The project cost will cover:
- The research and development of the Positive Discipline project, with the participation of children, teachers and government in Shefa and Penama provinces.
- A baseline survey assessing teacher’s existing knowledge, attitudes and practice will be carried out, along with a training needs analysis. This evidence will inform the development of pre-service training for teachers and input into curriculum development on Positive Discipline methods that will ultimately be rolled out across Vanuatu.
Background on Child protection in Vanuatu:
Protecting children from abuse, violence and neglect is an issue needing urgent attention in Vanuatu. Many children are loved in Vanuatu and highly valued as the future of their country. However a plethora of research now reveals that child abuse is widespread and traditional family and custom values are being steadily eroded as the country grapples with the challenges of a cash economy.
Schools should be safe havens for these children. However despite the ban on corporal punishment it is still widely practiced – including in kindergartens and primary schools - and name calling and bullying are also commonplace. Teachers are under-resourced, under-trained and overwhelmed. Many want to change the way they teach but they don’t know how.
Following a program working with schools that was previously funded by Footprints, significant momentum and ownership has now been generated with teachers and education leaders. The Save the Children team is regularly being asked by teachers for more help and the Minimum Standards in Education offer a strategic opportunity to reach teachers and schools across Vanuatu and link across other programs and sectors. Save the Children in Vanuatu also has island based teams of staff who can directly reach children and support teachers in Vanuatu's most vulnerable and remote rural communities.
Project partners/community involvement:
“If I didn’t use corporal punishment how should I discipline my students? What can you give us to do this?”
Quote from a teacher in Sarakata school following a Footprints funded child protection workshop in 2011.
“My teachers really need this training to be more equipped for child protection issues. There are lots of child abuses in this school, teachers to students and students to teachers and we need your help. Now that we have a finalised child protection policy my worry is how we get this across to teachers so they implement this policy. I believe that if you train these teachers they will protect children and handle them differently in the classroom.”

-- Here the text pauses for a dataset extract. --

Estimates from a network trained on simulations for possibly hypothetical materials (not calculations).

| formula | symmetry | theory | visible light transmittance of a 10 nm film [%] |
|---|---|---|---|
| Cu2AgIn | Pmmn | ML-r2SCAN | 51.1 |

Headmistress, Shefa Province.
Educators and children: For the past two years Save the Children in Vanuatu, with support from Footprints, has been working in partnership with schools, students and education leaders to better protect children in schools. Despite their limited resources and challenging working conditions, teachers have been willing to change their approaches if given practical support and alternative tools, and as the quote above illustrates, have been directly asking us for deeper support. Students are also slowly becoming more vocal about their needs. Many of the teachers we have worked with have become highly motivated to educate others in their communities about how better to protect children. Community leaders such as pastors and chiefs sit on School Councils enabling the contribution of many voices to the program.
Government: Informed by our work with schools, Save the Children has been supporting Vanuatu’s Ministry of Education to develop Minimum Standards in Education. This means that ultimately every school in Vanuatu will be expected to develop and implement a ‘Safe School Policy’. If these policies are to become more than a piece of paper and make real changes to children’s lives then teachers will need new skills and knowledge to make changes in their classrooms as well as knowing how to identify and help children suffering from abuse at home. The project specifically targets schools in Shefa and Penama provinces because this is where the minimum standards will first be rolled out.

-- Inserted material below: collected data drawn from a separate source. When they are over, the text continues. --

Approximate values from a learned model for known or invented materials

compound  method  remark  Young's modulus [GPa]
amorphous Si60Mg25B15 oxynitride with 38% N  ML-r²SCAN+rVV10  a learned potential made the glass  123
glassy B₀.₄₄Al₀.₃₉Si₀.₁₇O₁.₅₈₅  ML-r²SCAN+rVV10  a learned potential made the glass  66
amorphous Fe41Ni43P16  ML-r²SCAN  a learned potential made the glass; the modulus is about 15% above a fully relaxed glass's  132
glassy Hf₀.₄Ta₀.₃₂Sc₀.₂₈O₂.₀₂  ML-r²SCAN+rVV10  a learned potential made the glass  127
amorphous P52O23Bi25  ML-r²SCAN+rVV10  a learned potential made the glass  38.1
melt-quenched amorphous B₁₈Co₁₇Fe₅₂Hf₁₃  ML-r²SCAN  a learned potential made the glass; the modulus is about 15% above a fully relaxed glass's  158
glassy Si₀.₅₈Mg₀.₄₂OxNy (N/(N+O) = 0.59)  ML-r²SCAN+rVV10  a learned potential made the glass  164
melt-quenched amorphous Co₆₃P₁₁Zr₂₆  ML-r²SCAN  a learned potential made the glass; the modulus is about 15% above a fully relaxed glass's  139
glassy Al₀.₅₃Si₀.₂₉La₀.₁₈O₁.₆₄₅  ML-r²SCAN+rVV10  a learned potential made the glass  98
glassy Si₀.₄₅Al₀.₄₁Y₀.₁₄OxNy (N/(N+O) = 0.05)  ML-r²SCAN+rVV10  a learned potential made the glass  104
glassy Te₀.₄₉Sn₀.₂₆Al₀.₂₅O₁.₈₇₅  ML-r²SCAN+rVV10  a learned potential made the glass  72
melt-quenched amorphous Sr₃₅Zn₆₅  ML-r²SCAN  a learned potential made the glass; the modulus is about 15% above a fully relaxed glass's  32.4
glassy Ge₃₈In₂₆S₃₆  ML-r²SCAN+rVV10  a learned potential made the glass  51.1
glassy Si₀.₆₄Y₀.₂₂Al₀.₁₄OxNy (N/(N+O) = 0.32)  ML-r²SCAN+rVV10  a learned potential made the glass  126
amorphous Sn6Se76S18  ML-r²SCAN+rVV10  a learned potential made the glass  11.8
amorphous Se60Zr40 oxide  ML-r²SCAN+rVV10  a learned potential made the glass  55
glassy Si₀.₆₉P₀.₂₅B₀.₀₆O₂.₀₉₅  ML-r²SCAN+rVV10  a learned potential made the glass  58
glassy Zn₀.₆₆Si₀.₃₄O₁.₃₄  ML-r²SCAN+rVV10  a learned potential made the glass  80
amorphous Si65Ir17P11La7 oxide  ML-r²SCAN+rVV10  a learned potential made the glass  64
glassy Hf₀.₄₇Si₀.₃₇Mg₀.₁Al₀.₀₆O₁.₈₇  ML-r²SCAN+rVV10  a learned potential made the glass  109
glassy In₀.₇₈Si₀.₁₁Ti₀.₁₁O₁.₆₁  ML-r²SCAN+rVV10  a learned potential made the glass  104
amorphous N58Al28Ba14 oxynitride with 36% N  ML-r²SCAN+rVV10  a learned potential made the glass  52.7
glassy TaOxNy (N/(N+O) = 0.1)  ML-r²SCAN+rVV10  a learned potential made the glass  104
glassy Si₀.₄₃La₀.₂₅Hf₀.₂Al₀.₁₂O₁.₈₁₅  ML-r²SCAN+rVV10  a learned potential made the glass  87
amorphous Co69Hf31 oxide  ML-r²SCAN+rVV10  a learned potential made the glass  120
amorphous Al42Hf26Zn23Sn9 oxide  ML-r²SCAN+rVV10  a learned potential made the glass  136
amorphous Ge63Tb37 oxide  ML-r²SCAN+rVV10  a learned potential made the glass  83
amorphous Sn71Fe29 oxynitride with 52% N  ML-r²SCAN+rVV10  a learned potential made the glass  105
amorphous Sb88W12 oxide  ML-r²SCAN+rVV10  a learned potential made the glass  70
glassy Si–C–N (30 at.% Si, 60 at.% C and 10 at.% N, density 2.682 g/cm³)  ML-r²SCAN+rVV10  a learned potential made the glass  252
glassy Ge₅₆Te₄₄  ML-r²SCAN+rVV10  a learned potential made the glass  34.5
glassy Pb₃₄Te₆₆  ML-r²SCAN+rVV10  a learned potential made the glass  22.2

Photo: A teacher from Shefa Province talks about child development needs during a Save the Children child protection workshop in October 2011 as part of the Footprints funded project.
Part of a larger project
In addition to the project supporting the roll out of the Minimum Standards in Education as outlined above, the program fits with a new child protection program being implemented in partnership with the Vanuatu Ministry of Justice. This supports communities to develop and implement their own child safety plans. Teachers will play a critical role in developing and implementing these safety plans as schools are often the hubs of communities. Key issues identified by communities will be fed up to the national Child Protection Working Group to inform policy and ensure that child protection resources are being directed to the right places and used in the correct way.